Zambia Calls Regional Summit on Zimbabwe

HARARE, Zimbabwe (AP) — Zambia called an emergency summit of southern African leaders on the political crisis in Zimbabwe, where the opposition has accused President Robert Mugabe of withholding election results to cling to power.

With no resolution in sight 11 days after the election, Zambian President Levy Mwanawasa said Wednesday that regional leaders would meet Saturday to coordinate their response to the crisis.

Opposition leader Morgan Tsvangirai says he won the March 29 election outright and has asked Zimbabwe's High Court to force publication of the results. The court plans to rule Monday, lawyers for Tsvangirai's Movement for Democratic Change and the Election Commission said.

The opposition claims Mugabe is delaying release of the results so he can orchestrate a runoff and give ruling party militants time to intimidate rural voters and ensure he does not lose a second vote.

Zambian Information Minister Mike Mulongoti said he was not sure if Mugabe would attend Saturday's summit of the Southern African Development Community. Zambia's president, who currently heads the group, said the meeting will work to adopt a coordinated regional strategy on Zimbabwe, Zambian state radio reported.

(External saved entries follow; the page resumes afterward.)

According to LAK on r²SCAN geometries, an O vacancy holding two H (charge +1; with a neutral H atom or a hole on O) in amorphous InGaZnO4 (remark: not checked against measurements; a learned potential made the glass; such forms are almost never the stable ones; some sites aren't minima in HSE06; most sites ionize in HSE06) has a site-averaged root-mean-square width of the overall ESR hyperfine envelope from In, Ga and H nuclei (5 sites) of 17.7 mT, a square root of the second central moment of the full In, Ga and H EPR hyperfine pattern, minimum over 5 sites of 15.5 mT, a maximum standard deviation of the full EPR spectrum due to In, Ga and H hyperfine coupling among 5 sites of 22.0 mT and a 1σ variation in the total rms hyperfine broadening of the ESR spectrum by In, Ga and H nuclei over 5 sites of 2.9 mT.
At the HSE06 on r²SCAN geometries level, an O vacancy holding one H (charge 0; as H on metal; the missing O was bonded to 3 Ga; nearest metals Ga at 1.8 Å, Ga at 1.9 Å, Ga at 2.1 Å, Ga at 3.1 Å and Ga at 3.3 Å) in amorphous Ga₂O₃ (remark: not checked against measurements; a learned potential made the glass; this form is never the stable one in HSE06) shows a second-moment width √M2 of the full In, Ga and H ESR hyperfine envelope of 106.7 mT, a standard deviation σ of the entire In, Ga and H hyperfine pattern in ESR after removing the nucleus with the largest contribution of 47.7 mT and a participation ratio (PR) of the spin density as a fraction of a roughly 180-atom cell of 0.039.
- IrRh2 [#71]: r2SCAN average volume per atom 13.9 Å^3/atom
- MgAg6Al [#123]: r2SCAN average volume per atom 17.0 Å^3/atom
- PbHg4Te3Se2 [#12]: r2SCAN average volume per atom 27.5 Å^3/atom
- V4GaC2P [P-6m2]: OFR2 average volume per atom 11.3 Å^3/atom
Formula	Space group	Method	Result
Pt3NiSr2Si4	P-4m2	r2SCAN meta-GGA	atomic volume 17.9 Å3/atom
matlockite-type CaBrF	-	HSE06 hybrid DFT	calculated electronic band gap 6.59 eV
First-principles data

formula  symmetry  system  method  remark  result
ZrTiO4 (zirconium titanate)  P2/c, No. 13  vanadium at the zirconium position, 1 in 6  GGA-PBEsol  -  total magnetic moment per cell 1 μB
Cs2TiCl3Br3  R3m, No. 160  -  GGA-PBEsol  -  a-axis lattice constant 7.395 angstrom; cell parameter along the c axis 18.02 angstrom; density ρ 3.852 g cm⁻³; mean nearest-neighbour distance 2.693 angstrom; shortest nearest-neighbor distance 2.324 angstrom
MgAg  Pm-3m, No. 221  (110) facet, 11.4 Å film  r2SCAN+D3(BJ)  doubtful: it includes the strain energy of another functional's geometry  surface formation energy 1.23 J/m²
HfTiGeSi3  C2, No. 5  -  PET-OMat-S (machine-learned potential)  -  lowest zone-center optical phonon frequency (negative if imaginary) 125.8 cm⁻¹
Ta6C2N  P312  -  PET-MAD-S 1.6 (machine-learned potential)  -  heat of formation -0.82 eV per atom
K5Cl3Br2  R-3m  -  PBE+D2  -  calculated largest energy gap near the Fermi level 4.673 eV; calculated highest occupied to lowest unoccupied eigenvalue gap 4.673 eV
Au3CuSn4  C2/m  -  MACE-MPA-0 (machine-learned potential)  -  isotropic shear modulus μ (Hill approximation) 17.32 GPa; E_Hill 48.15 GPa; Hill-averaged Poisson ratio 0.390; speed of sound (longitudinal, polycrystalline) 3.050 km/s; transverse acoustic velocity vT in polycrystalline form 1.297 km/s; θD from the mean sound velocity 154.0 K
WGeSi  I4mm, No. 107  (110) facet, 9.3 Å film  GGA-PBE  -  electronic density of states near the Fermi level (within about 0.2 eV) 0.619 states/eV per atom
Ba3P4  Fdd2, No. 43  (010) facet, 4.6 Å film  HSE06@PBE  -  ionisation energy 3.10 eV
InAlN2  I-42d, No. 122  Pb(In) defect, under +1.2% of biaxial strain in the (001) plane (on the ordered crystal's own axes), 1 in 8  MACE-MPA-0 (machine-learned potential)  -  substitutional energy 1.79 eV
CoV2Se4  C2/m  (010) surface, 8.3 Å film  GGA-PBEsol  -  work function 4.89 eV
Cu3Ni5  I4/mmm  -  GGA-PBE  -  bulk elastic modulus 172 GPa
ScRu  -  (110) film, about 9 Å thick, with Ti for the outermost Sc  LDA  -  calculated Eg 0.00 eV
Na4Mg4Sb3P  Cm  -  GGA-PBEsol  -  effective mass of electrons 0.10 m_0
hexagonal lanthanum oxide  -  (0001) facet, 6.0 Å film  GGA-PBEsol  -  ionisation energy 5.63 eV
In2Al3As5  R3m  (11-20) surface, 6.2 Å film  GGA-PBEsol  -  surface formation energy 0.70 J/m²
Computed values

Calculations on tetragonal potassium superoxide with rev-vdW-DF2 yield a spin moment per O atom of 0.33 Bohr magnetons.
Calculations on tetragonal cesium superoxide with optB86b-vdW yield a spin moment per O atom of 0.33 Bohr magnetons.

Tsvangirai embarked on a trip around the region Wednesday in hopes that neighboring leaders could persuade Mugabe to release the results. He met with Botswana President Seretse Ian Khama and hoped to travel to four or five other countries before Saturday, opposition officials said.

Tendai Biti, the secretary-general of Tsvangirai's Movement for Democratic Change, said regional leaders at the summit should push for Mugabe to resign.

"We have won this election. We will not participate in a runoff because we won the election," he said.

Still, Tsvangirai made a possible overture toward the ruling party, telling South African radio that he wanted a government that would "create space for everyone." But Mugabe must step down after 28 years in power, he said.

"I think it's time for him to take his retirement," Tsvangirai said from Botswana.

Pressure mounted on Mugabe's government to release the results, with Australia joining appeals from Britain, the former colonial ruler, the United States, the United Nations and the European Union.

"There is simply no excuse for them being withheld more than a week after the poll," Australian Foreign Minister Stephen Smith said in a statement.

Jacob Zuma, leader of South Africa's governing African National Congress, repeated earlier entreaties that "results be announced as a matter of urgency," spokeswoman Jessie Duarte said.

African leaders, however, have deferred to South African President Thabo Mbeki on dealing with Zimbabwe. Mbeki has said that his strategy of "quiet diplomacy" has the best chance of resolving the crisis.

Simba Makoni, a former Zimbabwean finance minister who won less than 10 percent of the presidential vote according to independent tallies, said he was baffled by the delay.

He said he went to the election commission several days ago asking to see where the vote verification was taking place and was denied permission. The commission has since closed its offices, and when Makoni asked for the new location, he was again rebuffed.

The U.S.-based National Democratic Institute said a staff member detained by Zimbabwean authorities last week was released Wednesday. Dileepan Sivapathasundaram, a U.S. citizen who had been working with local groups monitoring election monitors, left the country after he was let go, the nonprofit group said in a statement.

Former Secretary of State Madeleine Albright, chairwoman of the group's board of directors, said in the statement that Sivapathasundaram was released unharmed, but his "illegal detention was another indication of the deteriorating situation in Zimbabwe."

Zimbabwe's commercial farmers union said ruling party supporters had forced dozens of white farmers off their land. Such seizures started in 2000 as Mugabe's response his defeat in a referendum designed to entrench his powers.

The farmers warned that continued chaos could endanger the wheat crop, vital to a nation that has grown deeply dependent on food aid during a spiraling economic crisis.

"The planting for wheat will be in a few weeks time, and if it is not in, we'll go starving again," said the group's spokesman, Mike Clark.